Quick Summary
When disposing of an asset that was used in a taxable activity in New Zealand, you must make a final GST adjustment. This ensures that the total GST accounted for over the asset's life, including its sale, correctly reflects its taxable use. The specific calculation depends on the asset's value and previous GST treatment.
Details
Accounting for GST on Asset Disposal
Disposing of an asset that has been used in a taxable activity (business) in New Zealand requires a 'final adjustment' for GST purposes. This ensures that the entire lifecycle of the asset's GST treatment is correctly reconciled.
- Why it's Required: Over an asset's life, GST may have been claimed (fully or partially) on its purchase, and subsequent adjustments might have been made due to changes in its taxable use. The final adjustment reconciles all this at the point of sale or removal from the business.

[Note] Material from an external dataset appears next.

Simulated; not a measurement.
{"formula": "NaCu3Ru4O12", "space_group": "Im-3", "property": "electric field gradients and quadrupole couplings", "method": {"name": "r²SCAN+U (U = 3 eV on Cu)", "program": "dft", "known_error": "In our tests on 74 crystals, none a known magnet or with a U, 83 quadrupole couplings lay typically 10% from the measured ones, but small ones can be far off, and in four salts with nearly degenerate d orbitals Fe's Mössbauer splittings were mostly 1.6 to 3 times too large."}, "notes": ["The gradients are for atoms at rest. Vzz is the tensor's principal value of largest size. A coupling is the size of eQVzz/h, for the isotope's tabulated quadrupole moment Q (Stone, IAEA, INDC(NDS)-0833, 2021).", "The gradients are those of the magnetic state, whose order, uneven filling of the orbitals or slight distortion can give a site a gradient or an asymmetry that the structure's symmetry forbids. Where it makes a site's atoms differ, the largest is given. An NQR line leaves out the hyperfine field of that order, which would split it.", "The remaining notes are on the crystal's structure and ground state.", "r²SCAN+U can choose the wrong magnetic order, or give one to a crystal that really has none."], "caution": "Some of these results are doubtful; see the notes after them.", "structure": {"cell": {"a": 7.396}, "sites": [["Na", "2a", 0, 0, 0], ["Cu", "6b", 0, 0.5, 0.5], ["Ru", "8c", 0.25, 0.25, 0.25], ["O", "24g", 0, 0.1776, 0.3099]], "relaxed_in": "r²SCAN+U (U = 3 eV on Cu)", "starting_structure": "a measured one from the Crystallography Open Database"}, "values": {"sites": {"Na": {"Vzz_1e21_V_per_m2": 0.0}, "Cu": {"Vzz_1e21_V_per_m2": -8.39, "asymmetry": 0.17, "Vzz_axis": "along ⟨100⟩", "isotope": "63Cu", "quadrupole_coupling_size_MHz": 44.7, "highest_NQR_line_MHz": 22.4}, "Ru": {"Vzz_1e21_V_per_m2": -0.91, "asymmetry": 0.0, "isotope": "101Ru", "quadrupole_coupling_size_MHz": 10.2, "highest_NQR_line_MHz": 3.05}, "O": {"Vzz_1e21_V_per_m2": -8.78, "asymmetry": 0.44, "isotope": "17O", "quadrupole_coupling_size_MHz": 5.43, "highest_NQR_line_MHz": 1.57}}}, "ground_state": {"method": "r²SCAN+U", "program": "dft", "energy_above_hull_meV_per_atom": 5, "magnetic_order": "ferrimagnetic"}, "notes_on_the_results": {"notes": ["By Löwdin's projections, Cu's d orbitals hold 9.31 electrons, and dxy + dx²−y² − (dxz + dyz)/2 − dz² is −0.60, with z along the axis of Vzz. These counts move charge from anions to cations, so they compare only between sites with like neighbours, and to about 0.03 electron. A positive imbalance makes Vzz more positive, but uneven p orbitals, which aren't counted, often outweigh it.", "At Ru and O, a coarser mesh of k-points may change the gradient by up to a quarter, or by 0.04 × 10²¹ V/m² where it is small.", "The remaining notes are on the crystal's structure and ground state.", "The electrons with a U may settle in several states, and this is the lowest that a search found in this cell.", "The crystal comes out as a metal with its U, which suits insulators: a U favours moments, and an order of charges or orbitals that would open a gap can be missed.", "The ground state leaves out spin–orbit coupling, which is strong on Ru, and can change or remove the moments, and with them the order and any gap."]}, "run_times": {"this_property": ["r²SCAN+U single point with electric field gradients, 2 runs (20 atoms, spin-polarised): 30 s (8×8×8 k-mesh) and 34 s (864 k-points) on 16 vCPUs (AMD EPYC).", "r²SCAN+U single point (20 atoms, 8×8×8 k-mesh, spin-polarised): 42 s on 16 vCPUs (AMD EPYC).", "Together these used 28 vCPU-minutes."]}}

- Sale of the Asset: When a GST-registered business sells an asset that was used in its taxable activity, the sale itself is generally considered a taxable supply. This means GST must be charged on the sale price.
- Calculating the Adjustment: The final adjustment typically involves calculating the total GST that should have been claimed or repaid over the asset's life, considering both its use and the sale proceeds, and comparing this to what was actually accounted for. Any difference results in a final payment to or refund from the IRD.
- Interaction with Wash-Up Rule: This final adjustment often works in conjunction with the 'wash-up rule' to ensure complete and accurate GST reconciliation.